→ **TASK TO COMPLETE**:
Use the text on coherence Simulators to answer these short questions.
(a) According to the text, what do Entities need to consume less and less of the farther away they move from the observer?
(b) For which platform is a Simulator build a built Unity Player?
(c) Which field lets you specify the scenes you want to get in the build?

→ **TEXT UNDER STUDY**:
Simulation frequency (configurable). Most Entities do not need to be simulated at 60+ frames per second.
Levels of detail (configurable). Entities need to consume less and less bandwidth the farther away they move from the observer.
Area of interest. Only replicate what we can see.
A Simulator build is a built Unity Player for the Linux 64-bit platform that you can upload to coherence straight from the Unity Editor.
Open Coherence Hub and select the Simulators tab.
From here you can build and upload Simulators.
Click the little info icon in the top right corner to learn more about Simulators and how to build them properly.
You can change your Simulator build options by editing the SimulatorBuildOptions object, or in the coherence Hub Simulators tab.
There are several settings you might want to change.
Specify the scenes you want to get in the build via the Scenes To Build field.
For a local build, you can choose to enable/disable the Headless Mode by ticking the checkbox. For a cloud build, Headless Mode is always enabled by default.
For more information about the options listed under Build Size Optimizations, see this section below.
Make sure you have completed the steps required in Create an account.

→ **EXTRACTED DATA**:
Simulation summary

* trigonal Zn₂STe (P3m1), +3% [112̄0] uniaxial strain, lateral dimensions fixed: Stillinger-Weber (force field) elastic strain energy 10.54 meV atom⁻¹, uniaxial stress (+ tensile, − compressive) 4.317 GPa
* AgYSSe (R3m): DFT (PBEsol) hole eff. mass (directional harmonic avg.) 0.295 mₑ, Voigt–Reuss–Hill shear modulus 19.37 GPa, E_VRH 53.40 GPa, elastic constant C11 129.9 GPa, elastic constant C12 57.88 GPa
* orthorhombic CdPbGeO₄ (Pmc2₁): DFT (PBEsol) θ_D from elastic constants 284.2 K
* orthorhombic Ca₂BiSb₂ (Immm), ε_biax = -1.2% in the (100) plane: DFT (PBEsol) average DOS within approximately ±0.2 eV of the Fermi level 0.401 states/eV per atom, elastic strain energy 1.598 meV atom⁻¹, mean in-plane normal stress in the tension-positive convention -0.767 GPa
* ZrCo5 (F-43m): MS1 formation energy -0.27 eV per atom
* VPt3 (Fmmm): TM average DOS within approximately ±0.4 eV of the Fermi level 0.900 states/eV per atom, spin polarisation near the Fermi level 26.56 %, maximum local spin moment 0.741 μB [expt.: VPt3 (phase not stated): ordered moment = 1 μB (for V, 1.7 K, atomically ordered)]
* rhombohedral La₂Rh (R3̄m): HSE06 hybrid DFT formation energy -0.69 eV per atom
* tetragonal VGa₂F₄ (I4/mmm): MACE-MPA-0 (machine-learned potential) Voigt–Reuss–Hill shear modulus 25.37 GPa, E_VRH 64.53 GPa, elastic constant C11 143.9 GPa, elastic constant C12 38.32 GPa, elastic constant C13 8.94 GPa, elastic constant C33 65.52 GPa
* tetragonal Ta₂Al (I4/mmm): HSE06 hybrid DFT formation energy -0.17 eV per atom [expt.: Ta2Al (P42/mnm): formation enthalpy = -34.2 kJ/mol (298 K, Knudsen effusion mass spectrometry)]
* HfPbSi2O8 (I-4m2): PET-OMat-S (machine-learned potential) compression modulus 170 GPa
* D019 MoRh₃: rSCAN (remark: doubtful: it includes the strain energy of another functional's geometry) formation energy -0.26 eV per atom
* monoclinic ZrO₂ (zirconium(IV) oxide) (C2/m): DFT (PBEsol) frequency of the lowest Γ-point optical mode (negative values denote imaginary frequencies) 122.8 cm^-1, direction-averaged optical dielectric constant 4.263, directionally averaged long-wavelength refractive index 2.065 [expt.: ZrO2 (phase not stated): electronic permittivity = 4.8 (from refractive index squared), refractive index = 2.2 (mean index)]
* rhombohedral LuCoH₆ (R3̄m): r2SCAN meta-GGA mean atomic volume 7.0 Å^3/atom
* trigonal Nb₂TiSiC₄ (P3m1), [11̄00], [0001] shear strain component = +1.5%: LDA+SOC average DOS within approximately ±0.2 eV of the Fermi level 0.487 states/eV per atom
* PdGeTe (F-43m): HSE06 hybrid DFT (remark: without LO-TO splitting) top zone-centre optical mode 130 cm^-1
* tetragonal Ag₂CuSiTe₄ (I4̄2m), under uniaxial strain of +2% in the [001] direction: HSE06 hybrid DFT calculated energy gap 0.00 eV
* Sr2KTl3O4 (Cm): r²SCAN+D3(BJ) mean atomic volume 20.6 Å^3/atom
* tetragonal TaCu₂Al (P4/mmm): r2SCAN meta-GGA density 10.11 g/cm³, mean distance to the closest neighbouring atom 2.575 Å, unit cell dimension a 2.867 Å, cell length c 6.696 Å, mean distance d_avg of the 13 nearest atoms from the Cu site 2.732 Å
* monoclinic Sr₆AsN (C2/m): HISS (remark: without LO-TO splitting) top zone-centre optical mode 274 cm^-1
* hexagonal Fe₆BSi₂ (P6̄2m): DFT-LDA average DOS within approximately ±0.4 eV of the Fermi level 0.851 states/eV per atom, spin polarisation near the Fermi level -39.14 %, maximum local spin moment 2.068 μB
* monoclinic Cd₃HgS₃Te (Cm): SOGGA11 conduction-band effective mass 0.17 mₑ
* monoclinic PdP₂ (palladium diphosphide) (C2/c), under uniaxial strain of -2.4% in the [001] direction: evGW0@r²SCAN calculated lowest direct band-gap energy E_dir 1.024 eV
* Pd3Cu2Ge (Cmmm), -2% uniaxial strain along [010]: HSE06 hybrid DFT mean atomic volume 13.8 Å^3/atom
* orthorhombic MgRuAl (Pmmm): DFT (PBEsol) formation energy -0.20 eV per atom
* hexagonal BaSrAu₄ (P6/mmm): r2SCAN meta-GGA calculated energy gap 0.00 eV
* WSTe (R3m), at 2 GPa: DFT-LDA calculated energy gap 0.39 eV
* tetragonal HfTiNbPd (P4mm): SevenNet-0 (machine-learned potential) (remark: doubtful: it relaxed to a cell whose proportions differ from the given one's by over 8%) frequency of the lowest Γ-point optical mode (negative values denote imaginary frequencies) 81.72 cm^-1
* trigonal In₄NPAs₂ (P3m1), ε_biax = +1.5% in the (101̄0) plane: DFT (PBEsol) average DOS within approximately ±0.2 eV of the Fermi level 0.119 states/eV per atom, elastic strain energy 3.607 meV atom⁻¹, mean in-plane normal stress in the tension-positive convention 1.573 GPa
* triclinic Cu₂CdGeSe₃S (P1): r2SCAN meta-GGA formation energy -0.43 eV per atom
* LaYBi2 (R-3m), -0.5% biaxial strain in the (10-10) plane: r2SCAN meta-GGA (remark: without LO-TO splitting) top zone-centre optical mode 160 cm^-1
* BaHfBi2 (R-3m), +2% biaxial strain in the (0001) plane: HSE06 hybrid DFT (remark: without LO-TO splitting) top zone-centre optical mode 122 cm^-1
* triclinic MgGa₂Se₃Te (P1), under uniaxial strain of +1.5% in the [010] direction: DFT-LDA elastic strain energy 0.580 meV atom⁻¹, uniaxial stress (+ tensile, − compressive) 0.491 GPa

→ **ANSWER SPACE**:
(a) Bandwidth
(b) The Linux 64-bit platform
(c) The Scenes To Build field